Considering how young and nascent digital segments in India are, such heavy fees will have a chilling impact on innovation and growth.

Let’s look at the main issues that arise out of the imposition and enforcement of Google’s native billing system and the 30% Google commission.

High Fees: A developer making an app has to part with 30% of every digital sale they make – that is a steep fee. Most Indian digital startups don’t have such a high margin. In fact, many startups have negative margins as they are focused on market building and their hope is to start making money once they have gained market recognition and share.

Adding 30% to their cost will be disastrous. 

Impact on end-consumers: Companies will have to pass on this 30% increase in cost – either wholly or partly – to end-users. Indian customers are still not entirely open to paying for digital goods and services. Most are only now opening up to the idea of subscriptions and in-app purchases.

A 30% rise in cost could drive such hesitant customers away.

Impact on fledgling sectors: This 30% commission isn’t a one-time fee. This recurring fee is applied for every single transaction. This is not justified, especially at such a high rate.

For firms in spaces like ed-tech or for SaaS companies, where recurring payments are a necessity, such a steep fee will have an impact on their revenue model.

SMBs constitute the main customer base for startups in SaaS and a 30% increase in prices will mean higher costs for small businesses, who are just now beginning to embrace tech.

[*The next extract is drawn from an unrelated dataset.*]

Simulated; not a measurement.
{"formula": "Ta2Fe", "space_group": "P-3m1", "property": "electric field gradients and quadrupole couplings", "method": {"name": "r²SCAN", "program": "dft", "known_error": "In our tests on 74 crystals, none a known magnet or with a U, 83 quadrupole couplings lay typically 10% from the measured ones, but small ones can be far off, and in four salts with nearly degenerate d orbitals Fe's Mössbauer splittings were mostly 1.6 to 3 times too large."}, "notes": ["The gradients are for atoms at rest. Vzz is the tensor's principal value of largest size. A coupling is the size of eQVzz/h, for the isotope's tabulated quadrupole moment Q (Stone, IAEA, INDC(NDS)-0833, 2021). A site's number counts its element's sites in the structure's order.", "Spin–orbit coupling is left out, which can move the gradients at and beside Ta. In our tests it moved some heavy elements' by next to nothing, and Bi's in Bi₂Se₃ by over half.", "The gradients are those of the magnetic state, whose order, uneven filling of the orbitals or slight distortion can give a site a gradient or an asymmetry that the structure's symmetry forbids. Where it makes a site's atoms differ, the largest is given. An NQR line leaves out the hyperfine field of that order, which would split it.", "The remaining notes are on the crystal's structure and ground state.", "r²SCAN puts the magnetic metals Cr, Fe and Co too low in energy beside many of their compounds, so one that has been made can seem unstable, most of all where that element is among its competing phases.", "r²SCAN can give a metal moments that are too large, or that the real one lacks, and can choose the wrong order."], "caution": "Some of these results are doubtful; see the notes after them.", "values": {"sites": {"Ta1": {"Vzz_1e21_V_per_m2": -3.16, "asymmetry": 0.07, "Vzz_axis": "at 51° to its shortest bond (to Ta)", "isotope": "181Ta", "quadrupole_coupling_size_MHz": 242, "highest_NQR_line_MHz": 51.9}, "Ta2": {"Vzz_1e21_V_per_m2": 9.95, "asymmetry": 0.36, "Vzz_axis": "along c (towards a neighbouring Ta)", "isotope": "181Ta", "quadrupole_coupling_size_MHz": 763, "highest_NQR_line_MHz": 161}, "Ta3": {"Vzz_1e21_V_per_m2": 1.23, "asymmetry": 0.67, "Vzz_axis": "at 50° to its shortest bond (to Fe)", "isotope": "181Ta", "quadrupole_coupling_size_MHz": 93.9, "highest_NQR_line_MHz": 19.2}, "Fe": {"Vzz_1e21_V_per_m2": 0.65, "asymmetry": 0.01}}}, "structure": {"cell": {"a": 4.462, "c": 5.45}, "sites": [["Ta", "1a", 0, 0, 0], ["Ta", "1b", 0, 0, 0.5], ["Ta", "2d", "1/3", "2/3", 0.1779], ["Fe", "2d", "1/3", "2/3", 0.6713]], "relaxed_in": "r²SCAN", "starting_structure": "a guess, made by putting other elements into a known structure and scaling its cell"}, "ground_state": {"method": "r²SCAN", "program": "dft", "energy_above_hull_meV_per_atom": 144, "magnetic_order": "antiferromagnetic"}, "notes_on_the_results": {"notes": ["By Löwdin's projections, Ta1's d orbitals hold 4.41 electrons, and dxy + dx²−y² − (dxz + dyz)/2 − dz² is +0.01, with z along the axis of Vzz; Ta2's d orbitals hold 4.12 electrons, and dxy + dx²−y² − (dxz + dyz)/2 − dz² is −0.10, with z along the axis of Vzz; Ta3's d orbitals hold 4.14 electrons, and dxy + dx²−y² − (dxz + dyz)/2 − dz² is +0.02, with z along the axis of Vzz. These counts move charge from anions to cations, so they compare only between sites with like neighbours, and to about 0.03 electron. A positive imbalance makes Vzz more positive, but uneven p orbitals, which aren't counted, often outweigh it.", "At Fe, a coarser mesh of k-points may change the gradient by up to a quarter, or by 0.04 × 10²¹ V/m² where it is small.", "The remaining notes are on the crystal's structure and ground state.", "Another structure of this formula, one built by analogy with a form of Ta₂Ni, in space group I4/mcm, lies 83 meV per atom below the crystal.", "In its magnetic order, a distortion strains the crystal by up to 0.6% and shifts atoms by up to 0.02 Å, which is averaged out in the structure that is given."]}, "run_times": {"this_property": ["r²SCAN single point with electric field gradients, 2 runs (12 atoms, spin-polarised): 33 s (540 k-points) and 87 s (980 k-points) on 16 vCPUs.", "r²SCAN single point (12 atoms, 576 k-points, spin-polarised): 49 s on 16 vCPUs (Intel Xeon).", "Together these used 45 vCPU-minutes."]}}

Every single sector and digital business that has an app and intends to monetise it will now be impacted by this steep recurring fee.

Considering how young and nascent these digital segments are, such heavy fees will have a chilling impact on innovation and growth.

Limited payment options: Google’s native billing system does not cover all payment options in India. For instance, RuPay cards are not covered, and net banking and UPI cannot be used for subscriptions.

This is limiting.

Monopolistic practices: Forcing the Google billing system is monopolistic and does not foster competition. Other billing systems and providers – particularly, Indian startups – will be adversely impacted. This is not good for companies and customers, especially when these billing services charge only around 2% as a service fee per transaction.

India was the most significant contributor to Google Play downloads during the second quarter of 2021. The number of Google Play app downloads in India has increased from 6.7 billion in Q2 2020 to 7.23 billion in Q2 2021, representing an appreciable increase of 7.9% YoY (Source: Sensor Tower).

Google is heavily entrenched within the tech and digital ecosystem in India as its platform is the de facto gatekeeper to much of the internet for most Indians. In India, Android has 95% market share and most app downloads happen on Google Play.

This is a clear abuse of its dominant position.

Suppression of competition: By insisting on the usage of only its billing system, Google is ensuring it has an unfair advantage over other payment and billing systems as it is is the distributor of apps and the owner of the billing system.

While Google claims that it allows apps to be sideloaded, unlike Apple, the fact is that sideloading needs a setting change on the phone and it is shown as an unofficial install, thus putting off many Android mobile phone users.

A sideloaded install is also cumbersome. Plus, most customers are wary of doing such an install, especially of lesser-known apps. While there are other app stores on Android, none of them has the kind of reach that the Play Store does.

It is effectively creating a walled garden.